A Happy Symbiosis: How Gen AI can Boost Blockchain

The overwhelming majority of respondents to our recent Digital Assets Study are somewhere down the line when it comes to implementing a “digital transformation strategy,” involving the use of various emerging technologies to improve their operations across the board.

September 2024

James Redgrave
Vice President of Global Thought Leadership

Additionally, most felt generative artificial intelligence (GenAI) was going to be the most impactful technology in achieving this transformation.

More than half also agreed with the proposition that GenAI will “complement or speed up the development of digital finance as GenAI tools will be able to create blockchains, smart contracts and tokens, and provide other digital tokenization services more cheaply, quickly and securely.”

AI has been at the forefront of investment institutions’ drive towards more efficient operations for many years now, particularly its value as a data analysis tool. However, according to Aman Thind, our global chief architect, GenAI specifically (as opposed to previous forms of AI and machine learning) has the potential to revolutionize these digital transformation strategies by bringing vast amounts of new types of data into scope for automated analysis.

“When you think about it, it's only structured data that has benefited from AI and machine learning so far,” he says. “Unstructured data that lies around as faxes on your desks or PDFs in your inboxes have been completely bypassed when it comes to all the advancements on analytics. All these new AI technologies that are now at our disposal can be brought into unstructured data in order to give it similar benefits in terms of being able to assess the entire composition of a document and extract information, and not just process or extract, but actually understand information and then respond to questions on it.”

Blockchain works in tandem with AI in this environment, as a tool to confirm the veracity and sources of data.

“A blockchain allows us to have a point-in-time view on our AI models,” Thind adds. “So if the AI’s responses have changed over the last six months then we know exactly when and how the data that it has been trained on has also changed. That allows us much better overall governance of AI and allows us to map to our responsible AI framework.”

Rob Otter, our head of Blockchain Engineering, agrees that GenAI will be an important “co-pilot” in both State Street’s and the wider investment industry’s tokenization strategies.

He says, “We are using standard smart contract templates and we have already used AI to generate smart contracts in the past, as a proof-of-concept and we will continue with that work.”

“We have to be careful when we are developing software or code – which is basically what the token is – that we're adhering to the firm's software development lifecycle practices and procedures with regard to building, testing and deploying those particular smart contracts onto a given network.”

···

▶ [Problem statement]:
According to the article on generative AI and blockchain, what position does Aman Thind hold?

▶ [Given information]:
···

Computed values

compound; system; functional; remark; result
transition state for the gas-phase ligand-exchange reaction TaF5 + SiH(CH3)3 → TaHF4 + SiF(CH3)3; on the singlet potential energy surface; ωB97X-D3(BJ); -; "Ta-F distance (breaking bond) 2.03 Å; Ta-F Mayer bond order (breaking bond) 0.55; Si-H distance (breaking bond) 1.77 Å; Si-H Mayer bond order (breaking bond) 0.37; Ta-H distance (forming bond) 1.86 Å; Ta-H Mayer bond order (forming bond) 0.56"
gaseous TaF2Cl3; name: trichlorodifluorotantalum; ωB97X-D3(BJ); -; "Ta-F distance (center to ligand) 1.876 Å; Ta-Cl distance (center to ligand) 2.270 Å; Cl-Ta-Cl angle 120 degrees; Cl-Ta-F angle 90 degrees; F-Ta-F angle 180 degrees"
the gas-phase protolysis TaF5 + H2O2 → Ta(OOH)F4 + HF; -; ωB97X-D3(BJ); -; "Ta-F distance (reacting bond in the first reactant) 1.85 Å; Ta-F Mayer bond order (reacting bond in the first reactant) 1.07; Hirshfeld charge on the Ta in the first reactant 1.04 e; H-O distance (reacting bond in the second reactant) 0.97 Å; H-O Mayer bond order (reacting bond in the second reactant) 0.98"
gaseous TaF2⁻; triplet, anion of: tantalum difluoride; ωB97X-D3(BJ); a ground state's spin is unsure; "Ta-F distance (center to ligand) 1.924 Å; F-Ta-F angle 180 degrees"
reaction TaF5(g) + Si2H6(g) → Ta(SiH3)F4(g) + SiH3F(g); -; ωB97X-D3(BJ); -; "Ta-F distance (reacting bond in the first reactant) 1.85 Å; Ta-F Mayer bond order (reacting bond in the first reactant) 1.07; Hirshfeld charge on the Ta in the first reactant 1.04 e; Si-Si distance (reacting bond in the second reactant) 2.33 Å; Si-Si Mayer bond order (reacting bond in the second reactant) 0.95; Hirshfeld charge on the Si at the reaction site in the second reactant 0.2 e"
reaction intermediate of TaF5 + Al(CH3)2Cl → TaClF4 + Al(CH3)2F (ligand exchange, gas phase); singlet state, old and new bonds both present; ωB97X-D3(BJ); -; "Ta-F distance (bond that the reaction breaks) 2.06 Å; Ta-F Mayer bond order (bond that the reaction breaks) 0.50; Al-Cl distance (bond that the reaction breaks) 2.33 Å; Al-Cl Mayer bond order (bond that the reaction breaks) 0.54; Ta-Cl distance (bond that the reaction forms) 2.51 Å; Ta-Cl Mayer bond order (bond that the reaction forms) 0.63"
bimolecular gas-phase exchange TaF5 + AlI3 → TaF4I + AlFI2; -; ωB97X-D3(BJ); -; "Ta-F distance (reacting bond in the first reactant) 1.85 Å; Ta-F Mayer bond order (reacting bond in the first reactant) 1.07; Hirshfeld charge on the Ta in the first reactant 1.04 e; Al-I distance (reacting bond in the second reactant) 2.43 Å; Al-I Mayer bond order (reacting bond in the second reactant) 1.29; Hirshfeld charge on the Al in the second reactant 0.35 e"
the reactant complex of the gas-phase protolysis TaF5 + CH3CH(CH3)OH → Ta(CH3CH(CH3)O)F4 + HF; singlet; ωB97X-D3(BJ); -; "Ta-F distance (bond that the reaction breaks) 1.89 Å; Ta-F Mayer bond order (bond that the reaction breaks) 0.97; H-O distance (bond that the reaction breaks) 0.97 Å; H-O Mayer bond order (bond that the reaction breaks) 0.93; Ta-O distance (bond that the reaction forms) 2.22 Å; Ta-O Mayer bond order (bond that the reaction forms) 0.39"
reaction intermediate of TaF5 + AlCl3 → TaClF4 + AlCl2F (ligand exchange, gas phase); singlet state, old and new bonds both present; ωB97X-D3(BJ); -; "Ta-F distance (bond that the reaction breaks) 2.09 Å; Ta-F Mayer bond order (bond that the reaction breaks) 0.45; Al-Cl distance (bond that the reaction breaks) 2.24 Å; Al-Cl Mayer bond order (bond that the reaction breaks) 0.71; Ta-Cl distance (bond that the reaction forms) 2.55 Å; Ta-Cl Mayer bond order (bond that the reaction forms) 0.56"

···

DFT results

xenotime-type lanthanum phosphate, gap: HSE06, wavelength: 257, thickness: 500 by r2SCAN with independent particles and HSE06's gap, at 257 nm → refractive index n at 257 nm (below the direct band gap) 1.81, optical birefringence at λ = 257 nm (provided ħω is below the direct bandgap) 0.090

···

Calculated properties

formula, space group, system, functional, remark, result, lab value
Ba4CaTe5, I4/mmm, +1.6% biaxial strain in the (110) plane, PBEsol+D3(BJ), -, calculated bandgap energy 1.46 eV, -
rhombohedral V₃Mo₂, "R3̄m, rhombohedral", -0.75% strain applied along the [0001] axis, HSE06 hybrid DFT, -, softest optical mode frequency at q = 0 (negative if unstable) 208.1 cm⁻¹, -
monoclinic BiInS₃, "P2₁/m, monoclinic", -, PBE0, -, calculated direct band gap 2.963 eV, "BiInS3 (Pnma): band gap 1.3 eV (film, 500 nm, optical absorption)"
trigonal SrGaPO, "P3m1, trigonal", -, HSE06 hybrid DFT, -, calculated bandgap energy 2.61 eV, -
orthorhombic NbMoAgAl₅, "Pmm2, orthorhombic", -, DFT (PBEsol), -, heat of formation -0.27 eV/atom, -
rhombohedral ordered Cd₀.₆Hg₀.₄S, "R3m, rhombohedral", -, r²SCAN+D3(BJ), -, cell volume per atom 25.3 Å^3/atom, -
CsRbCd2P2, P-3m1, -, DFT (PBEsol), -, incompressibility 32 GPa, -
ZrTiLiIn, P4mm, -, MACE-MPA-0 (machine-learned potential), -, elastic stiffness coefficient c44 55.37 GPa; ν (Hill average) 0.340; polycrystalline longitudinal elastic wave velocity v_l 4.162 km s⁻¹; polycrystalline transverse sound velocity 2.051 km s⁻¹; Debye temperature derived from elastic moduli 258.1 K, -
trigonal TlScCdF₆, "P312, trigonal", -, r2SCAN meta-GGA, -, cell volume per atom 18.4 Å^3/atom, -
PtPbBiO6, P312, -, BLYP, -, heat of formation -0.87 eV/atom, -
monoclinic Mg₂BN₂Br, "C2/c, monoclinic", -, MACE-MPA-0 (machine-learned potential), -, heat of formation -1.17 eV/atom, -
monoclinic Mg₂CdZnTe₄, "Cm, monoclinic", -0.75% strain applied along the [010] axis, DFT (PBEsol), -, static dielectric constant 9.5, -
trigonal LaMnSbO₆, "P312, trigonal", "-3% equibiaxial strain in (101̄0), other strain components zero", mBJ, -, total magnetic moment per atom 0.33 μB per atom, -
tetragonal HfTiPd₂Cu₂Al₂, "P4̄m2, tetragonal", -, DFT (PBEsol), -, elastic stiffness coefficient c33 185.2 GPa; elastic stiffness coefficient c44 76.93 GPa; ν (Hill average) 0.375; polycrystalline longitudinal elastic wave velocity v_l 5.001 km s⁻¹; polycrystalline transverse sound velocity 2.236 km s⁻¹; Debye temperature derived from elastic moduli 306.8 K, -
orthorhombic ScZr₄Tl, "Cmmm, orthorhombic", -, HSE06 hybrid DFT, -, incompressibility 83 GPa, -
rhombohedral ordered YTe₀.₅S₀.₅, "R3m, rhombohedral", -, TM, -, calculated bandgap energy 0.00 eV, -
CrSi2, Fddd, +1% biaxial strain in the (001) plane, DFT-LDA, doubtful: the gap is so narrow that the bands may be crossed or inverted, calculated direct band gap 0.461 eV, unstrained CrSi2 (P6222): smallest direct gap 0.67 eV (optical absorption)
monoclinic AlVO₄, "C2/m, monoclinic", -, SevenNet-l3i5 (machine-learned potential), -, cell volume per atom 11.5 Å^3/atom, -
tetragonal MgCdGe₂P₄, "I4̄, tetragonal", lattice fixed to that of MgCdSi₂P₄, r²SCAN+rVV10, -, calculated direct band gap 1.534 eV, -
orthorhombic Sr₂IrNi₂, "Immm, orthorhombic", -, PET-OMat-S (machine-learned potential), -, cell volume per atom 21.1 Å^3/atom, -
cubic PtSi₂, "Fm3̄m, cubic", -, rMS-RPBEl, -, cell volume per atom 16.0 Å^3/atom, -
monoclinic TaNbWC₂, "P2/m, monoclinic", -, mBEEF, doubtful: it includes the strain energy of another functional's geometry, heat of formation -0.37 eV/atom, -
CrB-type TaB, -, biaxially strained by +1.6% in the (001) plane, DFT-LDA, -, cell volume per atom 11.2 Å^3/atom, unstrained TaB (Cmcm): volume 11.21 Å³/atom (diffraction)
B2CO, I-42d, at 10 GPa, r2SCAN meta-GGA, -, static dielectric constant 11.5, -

···

▶ [Your solution]:
Global chief architect.